`nvalchemiops.torch`: Dynamics Optimizers#

The dynamics module provides PyTorch bindings for GPU-accelerated geometry optimization algorithms.

Tip

For the underlying framework-agnostic Warp kernels and full MD integrators, see nvalchemiops.dynamics: Molecular Dynamics.

PyTorch Adapters for nvalchemiops#

Thin wrappers that convert PyTorch tensors to Warp arrays, call the Warp-first core API, and manage scratch buffer allocation via PyTorch’s CUDA caching allocator.

Submodules#

fire2: PyTorch adapter for the FIRE2 optimizer (coordinate-only and variable-cell).

FIRE2 Optimizer#

PyTorch adapter for the FIRE2 (Fast Inertial Relaxation Engine v2) geometry optimizer. These functions accept PyTorch tensors, allocate scratch buffers via PyTorch’s CUDA caching allocator, and call the pure-Warp FIRE2 kernels.

Coordinate-Only Optimization#

nvalchemiops.torch.fire2.fire2_step_coord(positions, velocities, forces, batch_idx, alpha, dt, nsteps_inc, *, vf=None, v_sumsq=None, f_sumsq=None, max_norm=None, delaystep=60, dtgrow=1.05, dtshrink=0.75, alphashrink=0.985, alpha0=0.09, tmax=0.08, tmin=0.005, maxstep=0.1)[source]#

FIRE2 coordinate-only optimization step.

Converts PyTorch tensors to Warp arrays (zero-copy) and delegates to the pure-Warp fire2_step().

Modifies positions, velocities, alpha, dt, and nsteps_inc in-place.

Parameters:

positions (Tensor, shape (N, 3), dtype float32/float64) – Atomic positions.
velocities (Tensor, shape (N, 3), dtype float32/float64) – Atomic velocities.
forces (Tensor, shape (N, 3), dtype float32/float64) – Forces on atoms (read-only).
batch_idx (Tensor, shape (N,), dtype int32) – Sorted system index per atom. Must be non-decreasing; segmented reductions rely on contiguous atom ranges.
alpha (Tensor, shape (M,), dtype float32/float64) – FIRE2 mixing parameter (one per system).

> _Problem_:
According to the page on dynamics optimizers, what does the FIRE2 in "FIRE2 (Fast Inertial Relaxation Engine v2) geometry optimizer" have as the default value of its "delaystep" parameter in fire2_step_coord?

> _Records provided_:
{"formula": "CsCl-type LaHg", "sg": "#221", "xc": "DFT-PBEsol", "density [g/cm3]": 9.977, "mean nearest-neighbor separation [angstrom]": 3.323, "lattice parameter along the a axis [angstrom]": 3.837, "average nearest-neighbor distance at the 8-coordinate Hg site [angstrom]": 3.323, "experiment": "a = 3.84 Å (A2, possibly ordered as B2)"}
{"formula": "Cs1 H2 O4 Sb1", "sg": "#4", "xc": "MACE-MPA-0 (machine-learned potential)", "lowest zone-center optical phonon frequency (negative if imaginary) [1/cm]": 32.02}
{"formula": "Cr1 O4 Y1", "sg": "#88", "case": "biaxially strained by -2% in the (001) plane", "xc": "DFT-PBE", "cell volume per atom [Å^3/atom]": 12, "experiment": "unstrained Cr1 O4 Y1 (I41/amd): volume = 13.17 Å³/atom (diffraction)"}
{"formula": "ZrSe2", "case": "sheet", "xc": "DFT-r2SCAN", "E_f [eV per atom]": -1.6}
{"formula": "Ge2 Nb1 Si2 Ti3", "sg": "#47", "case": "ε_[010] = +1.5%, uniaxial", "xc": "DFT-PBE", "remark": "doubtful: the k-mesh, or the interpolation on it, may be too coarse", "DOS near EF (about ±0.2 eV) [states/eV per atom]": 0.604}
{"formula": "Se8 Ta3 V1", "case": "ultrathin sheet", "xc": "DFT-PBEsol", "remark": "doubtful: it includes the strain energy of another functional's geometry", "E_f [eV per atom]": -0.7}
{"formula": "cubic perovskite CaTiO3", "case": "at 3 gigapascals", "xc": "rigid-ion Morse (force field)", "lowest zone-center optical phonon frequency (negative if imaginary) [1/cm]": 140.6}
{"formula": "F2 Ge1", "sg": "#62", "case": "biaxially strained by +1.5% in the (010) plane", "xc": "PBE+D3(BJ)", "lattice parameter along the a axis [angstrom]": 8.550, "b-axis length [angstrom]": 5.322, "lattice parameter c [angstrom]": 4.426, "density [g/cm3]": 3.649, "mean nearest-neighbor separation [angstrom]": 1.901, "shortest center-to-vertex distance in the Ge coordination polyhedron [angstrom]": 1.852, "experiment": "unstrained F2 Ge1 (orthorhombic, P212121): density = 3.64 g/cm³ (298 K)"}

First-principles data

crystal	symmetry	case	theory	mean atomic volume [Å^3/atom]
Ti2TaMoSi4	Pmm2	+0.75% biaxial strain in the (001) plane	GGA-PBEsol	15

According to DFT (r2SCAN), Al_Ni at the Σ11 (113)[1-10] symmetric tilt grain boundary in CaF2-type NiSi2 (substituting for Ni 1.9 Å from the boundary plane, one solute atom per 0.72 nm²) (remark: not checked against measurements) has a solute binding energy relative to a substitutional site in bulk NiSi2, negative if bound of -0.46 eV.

==

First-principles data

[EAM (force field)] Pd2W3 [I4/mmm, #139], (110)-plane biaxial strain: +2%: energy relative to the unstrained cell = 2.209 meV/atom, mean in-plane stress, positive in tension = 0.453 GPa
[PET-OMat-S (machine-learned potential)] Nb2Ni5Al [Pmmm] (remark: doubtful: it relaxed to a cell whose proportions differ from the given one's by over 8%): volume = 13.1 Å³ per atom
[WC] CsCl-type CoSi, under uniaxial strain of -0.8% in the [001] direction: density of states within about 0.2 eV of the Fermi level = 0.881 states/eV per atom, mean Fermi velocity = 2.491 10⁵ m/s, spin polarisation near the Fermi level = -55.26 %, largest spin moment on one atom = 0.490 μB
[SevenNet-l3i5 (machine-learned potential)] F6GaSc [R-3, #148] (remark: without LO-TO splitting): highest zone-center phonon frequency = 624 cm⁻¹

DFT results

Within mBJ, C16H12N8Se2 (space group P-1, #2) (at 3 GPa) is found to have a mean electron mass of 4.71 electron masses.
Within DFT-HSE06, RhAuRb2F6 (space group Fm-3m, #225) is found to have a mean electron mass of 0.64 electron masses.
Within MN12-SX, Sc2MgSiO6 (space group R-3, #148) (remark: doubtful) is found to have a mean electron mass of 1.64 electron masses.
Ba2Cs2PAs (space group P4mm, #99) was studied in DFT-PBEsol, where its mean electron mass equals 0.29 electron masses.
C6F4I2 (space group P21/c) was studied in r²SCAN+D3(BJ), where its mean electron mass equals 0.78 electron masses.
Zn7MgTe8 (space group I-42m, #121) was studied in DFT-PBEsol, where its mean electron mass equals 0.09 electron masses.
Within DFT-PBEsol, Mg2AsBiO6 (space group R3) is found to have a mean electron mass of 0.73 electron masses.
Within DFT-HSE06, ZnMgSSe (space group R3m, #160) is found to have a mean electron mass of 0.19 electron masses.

---

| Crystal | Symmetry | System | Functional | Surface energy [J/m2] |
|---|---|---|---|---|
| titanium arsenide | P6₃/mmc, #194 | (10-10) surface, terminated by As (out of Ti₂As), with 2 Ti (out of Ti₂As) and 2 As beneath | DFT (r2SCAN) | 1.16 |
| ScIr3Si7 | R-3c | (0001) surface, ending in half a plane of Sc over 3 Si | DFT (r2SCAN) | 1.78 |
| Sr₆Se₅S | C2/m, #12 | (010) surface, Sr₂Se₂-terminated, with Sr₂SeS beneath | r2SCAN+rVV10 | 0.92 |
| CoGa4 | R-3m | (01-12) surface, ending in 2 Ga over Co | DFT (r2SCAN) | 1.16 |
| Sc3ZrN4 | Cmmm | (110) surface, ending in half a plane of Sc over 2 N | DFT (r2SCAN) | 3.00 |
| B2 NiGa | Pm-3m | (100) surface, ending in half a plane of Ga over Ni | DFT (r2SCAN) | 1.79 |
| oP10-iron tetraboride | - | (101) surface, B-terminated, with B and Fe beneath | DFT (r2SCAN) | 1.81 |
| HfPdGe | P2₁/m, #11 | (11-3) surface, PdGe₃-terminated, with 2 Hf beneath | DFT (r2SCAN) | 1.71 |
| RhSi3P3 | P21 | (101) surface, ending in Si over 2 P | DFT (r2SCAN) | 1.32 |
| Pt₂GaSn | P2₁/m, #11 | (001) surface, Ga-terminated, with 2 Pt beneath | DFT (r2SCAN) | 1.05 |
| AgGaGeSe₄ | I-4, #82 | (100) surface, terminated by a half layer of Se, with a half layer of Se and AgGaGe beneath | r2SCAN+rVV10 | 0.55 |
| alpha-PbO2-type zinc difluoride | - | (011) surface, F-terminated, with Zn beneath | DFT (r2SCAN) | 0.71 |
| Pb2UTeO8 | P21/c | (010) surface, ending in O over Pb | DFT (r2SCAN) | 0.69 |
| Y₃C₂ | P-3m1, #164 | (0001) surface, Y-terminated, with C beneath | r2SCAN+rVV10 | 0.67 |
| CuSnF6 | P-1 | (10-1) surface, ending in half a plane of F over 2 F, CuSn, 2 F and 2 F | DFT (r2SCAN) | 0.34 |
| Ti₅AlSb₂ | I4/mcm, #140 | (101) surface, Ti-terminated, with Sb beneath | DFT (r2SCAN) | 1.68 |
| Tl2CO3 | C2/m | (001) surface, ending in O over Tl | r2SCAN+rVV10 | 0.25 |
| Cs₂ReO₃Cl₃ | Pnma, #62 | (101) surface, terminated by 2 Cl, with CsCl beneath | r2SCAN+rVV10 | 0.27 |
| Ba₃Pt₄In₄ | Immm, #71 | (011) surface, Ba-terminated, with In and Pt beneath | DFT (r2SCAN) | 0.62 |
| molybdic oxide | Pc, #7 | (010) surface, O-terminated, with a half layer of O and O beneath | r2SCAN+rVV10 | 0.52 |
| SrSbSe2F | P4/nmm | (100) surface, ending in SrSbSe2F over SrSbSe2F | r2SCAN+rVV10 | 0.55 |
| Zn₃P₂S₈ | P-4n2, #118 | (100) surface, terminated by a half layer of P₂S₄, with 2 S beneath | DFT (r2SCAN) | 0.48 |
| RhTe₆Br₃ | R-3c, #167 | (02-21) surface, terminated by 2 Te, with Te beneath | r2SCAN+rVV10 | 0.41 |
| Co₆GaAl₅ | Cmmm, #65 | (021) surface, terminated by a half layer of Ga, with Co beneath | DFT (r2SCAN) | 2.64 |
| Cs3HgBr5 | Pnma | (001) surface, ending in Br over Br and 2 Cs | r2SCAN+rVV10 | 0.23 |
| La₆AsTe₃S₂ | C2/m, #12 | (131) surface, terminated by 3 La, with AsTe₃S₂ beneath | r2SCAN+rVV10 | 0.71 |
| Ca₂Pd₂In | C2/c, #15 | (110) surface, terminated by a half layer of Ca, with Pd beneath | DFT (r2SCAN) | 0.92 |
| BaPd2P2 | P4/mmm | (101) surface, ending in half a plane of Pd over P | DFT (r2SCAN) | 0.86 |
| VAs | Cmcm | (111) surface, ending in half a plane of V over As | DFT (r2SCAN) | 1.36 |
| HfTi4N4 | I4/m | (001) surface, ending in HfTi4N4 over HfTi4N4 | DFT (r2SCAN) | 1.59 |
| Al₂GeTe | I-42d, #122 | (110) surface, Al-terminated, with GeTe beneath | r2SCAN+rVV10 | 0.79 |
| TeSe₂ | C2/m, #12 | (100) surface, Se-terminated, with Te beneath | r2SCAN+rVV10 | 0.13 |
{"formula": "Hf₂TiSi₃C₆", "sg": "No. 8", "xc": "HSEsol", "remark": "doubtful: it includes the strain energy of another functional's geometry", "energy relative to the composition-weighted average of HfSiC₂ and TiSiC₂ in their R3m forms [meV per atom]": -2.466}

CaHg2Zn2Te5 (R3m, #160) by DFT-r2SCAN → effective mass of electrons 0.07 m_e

> _Result of the task_:
60